Data&Musée

Explorer les données de l'héritage culturel français

Remarks on the temporal dimension in knowledge graphs

I am talking here about knowledge bases based on the RDF representation. A question that often comes up is the expression of a temporal qualification that applies to a fact (expressed by an RDF triple).

For example, the following fact, expressed in a non-rigorous way:

(Pablo Picasso, married to, Olga Khokhlova)

This fact is obviously true only from a certain date. Picasso was not married at birth. So we have to introduce a 'fact' about the previous fact:

((Pablo Picasso, married to, Olga Khokhlova), from, 1918)

This can be expressed with the reification technique (explanations). It can be expressed with the extensions introduced by RDF* (RDF star) and exploitable with SPARL*.

There are also other ways to introduce a temporal dimension in triples.

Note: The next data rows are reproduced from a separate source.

Computed values

With r²SCAN+U, we obtain for thortveitite-type Ni2As2O7 a shear modulus of 55.0 GPa, a Young's modulus of 145 GPa, a Poisson ratio of 0.32, a density of 4.93 g/cm³, a hydrostatic bulk modulus of 131 GPa and a universal anisotropy index of 0.43. Calculations on monoclinic TlCuFeF6 in C2 with r²SCAN+U yield a net moment of 0.4 μB/atom. With r2SCAN, we obtain for hexagonal DyPtP in P-6m2 a volume of 19 Å³/atom. With r2SCAN, we obtain for La2Ni4IrSn3 in P-4m2 an electrons per atom (filled shells, Ir 5d) of 8.1, a band centre from the Fermi level (filled shells, Ir 5d) of -2.61 eV, an electrons per atom (filled shells, Sn 5s) of 1.4, a band centre from the Fermi level (filled shells, Sn 5s) of -7.90 eV, an electrons per atom (filled shells, Sn 5p) of 3.0 and a band centre from the Fermi level (filled shells, Sn 5p) of -2.97 eV.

DFT results

- rhombohedral Li2TaBiO6 [No. 146]: r²SCAN mean atomic volume 11.0 Å3/atom
- MgCdZn2Se2S2 [C2], -1.5% biaxial strain in the (001) plane: HSE06 computed band gap 2.75 eV
- monoclinic PbSnSSe [No. 10], +1.6% biaxial strain in the (010) plane: PBEsol strain-induced change in total energy 4.293 meV atom⁻¹, average in-plane stress (σ_xx + σ_yy)/2 (tensile > 0) 1.593 GPa
- Ag2Ni3Sn2 [R-3m]: AM05 formation enthalpy -0.11 eV atom⁻¹
- cubic NbCo2Cu [No. 225], +0.75% biaxial strain in the (001) plane: SCAN mean atomic volume 12.1 Å3/atom
- orthorhombic TaRu3Al2 [No. 65]: r²SCAN dimensionless electron–phonon coupling λ_el-ph 0.161, mean free path of electrons at 300 K 21.84 nm
- rhombohedral BaLi4As2 [No. 166]: r²SCAN electron band mass 0.44 m₀
- rhombohedral In3Ga2P4Sb [No. 160]: PET-OMat-S (machine-learned potential) formation enthalpy -0.20 eV atom⁻¹
- trigonal Mg2TiO4 [No. 164]: CAM-B3LYP mean atomic volume 11.3 Å3/atom
- Ge6SSeTe4 [P3m1]: rVV10 formation enthalpy -0.18 eV atom⁻¹
- trigonal HgB2C8N8 [No. 164], +3% biaxial strain in the (0001) plane, other dimensions held: rVV10 (remark: without LO-TO splitting) highest phonon wavenumber at q = 0 (without LO–TO splitting) 2252 1/cm
- triclinic In2SnSe5 [No. 1]: r²SCAN formation enthalpy -0.51 eV atom⁻¹
- orthorhombic Cu2SiTe3 [No. 36]: LDA computed lowest direct bandgap 0.426 eV
- tetragonal TiAuIn2 [No. 123]: PBEsol mean density of states in a window of roughly ±0.4 eV centred on E_F 0.546 states/eV per atom
- orthorhombic PF3 [No. 40], at 1.5 GPa: LDA lowest Γ-point phonon frequency excluding acoustic modes (imaginary reported as negative) 64.73 1/cm
- delafossite PdCoO2, +0.75% uniaxial strain along [1-100]: HSE06 lowest Γ-point phonon frequency excluding acoustic modes (imaginary reported as negative) 171.7 1/cm
- rhombohedral InB3P3Sb [No. 160]: r²SCAN mean atomic volume 16.4 Å3/atom
- monoclinic Zn3PdAg [No. 15], at 5 GPa: rev-vdW-DF2 mean density of states in a window of roughly ±0.2 eV centred on E_F 0.278 states/eV per atom
- orthorhombic Ca4SSe3 [No. 65], -1.2% biaxial strain in the (001) plane: r²SCAN low-frequency dielectric constant 10.8
- tetragonal RuPt2Cd [No. 123]: PBEsol formation enthalpy -0.09 eV atom⁻¹
- hexagonal TiSiC2 [No. 186]: PBEsol (remark: doubtful) one-third of the trace of the high-frequency dielectric tensor 15.02, directionally averaged long-wavelength refractive index 3.876
- Pb4SnS3TeSe [Imm2]: r²SCAN (remark: doubtful: the cells may differ in a second way, such as a distortion that only some of them made, so their differences needn't come from the stated change) hole effective mass m_h* harmonically averaged over directions 0.139 m₀, highest Γ-point phonon frequency of the simulation cell 220.1 1/cm
- cubic Nb3Hg [No. 223]: SevenNet-0 (machine-learned potential) (remark: without LO-TO splitting) highest phonon wavenumber at q = 0 (without LO–TO splitting) 171 1/cm
- trigonal Cd2SeTe [No. 156]: HSE06 (remark: doubtful: it includes the strain energy of another functional's geometry) formation enthalpy -0.65 eV atom⁻¹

For example, the Wikidata class 'country' has a subclass 'historical country'. This allows to introduce a precision without using reification. For example, instead of using

(USSR, is an instance of, country)

which can be considered as currently false or at least imprecise, we will introduce

(USSR, is an instance of, historical country)

During the production of the article "Rule Mining for Semantifying Wikilinks" with Luis Galaragga, we generated triples by a rule search method applying on a set of triples. The rate of true triples generated was good. But an observation of the erroneous triples showed recurrent series of errors based on the same pattern. For example:

(soccer player xxx, is a member of, team yyy)

which was false at the time it was produced, whereas the set of triples on this model could be replaced by triples exploiting a property introducing a temporal dimension that extends the scope of the initial property:

(soccer player xxx, is or was a member of, team yyy)

Triplets that were true with the initial property remain true, while many triplets that were false with the initial property become true.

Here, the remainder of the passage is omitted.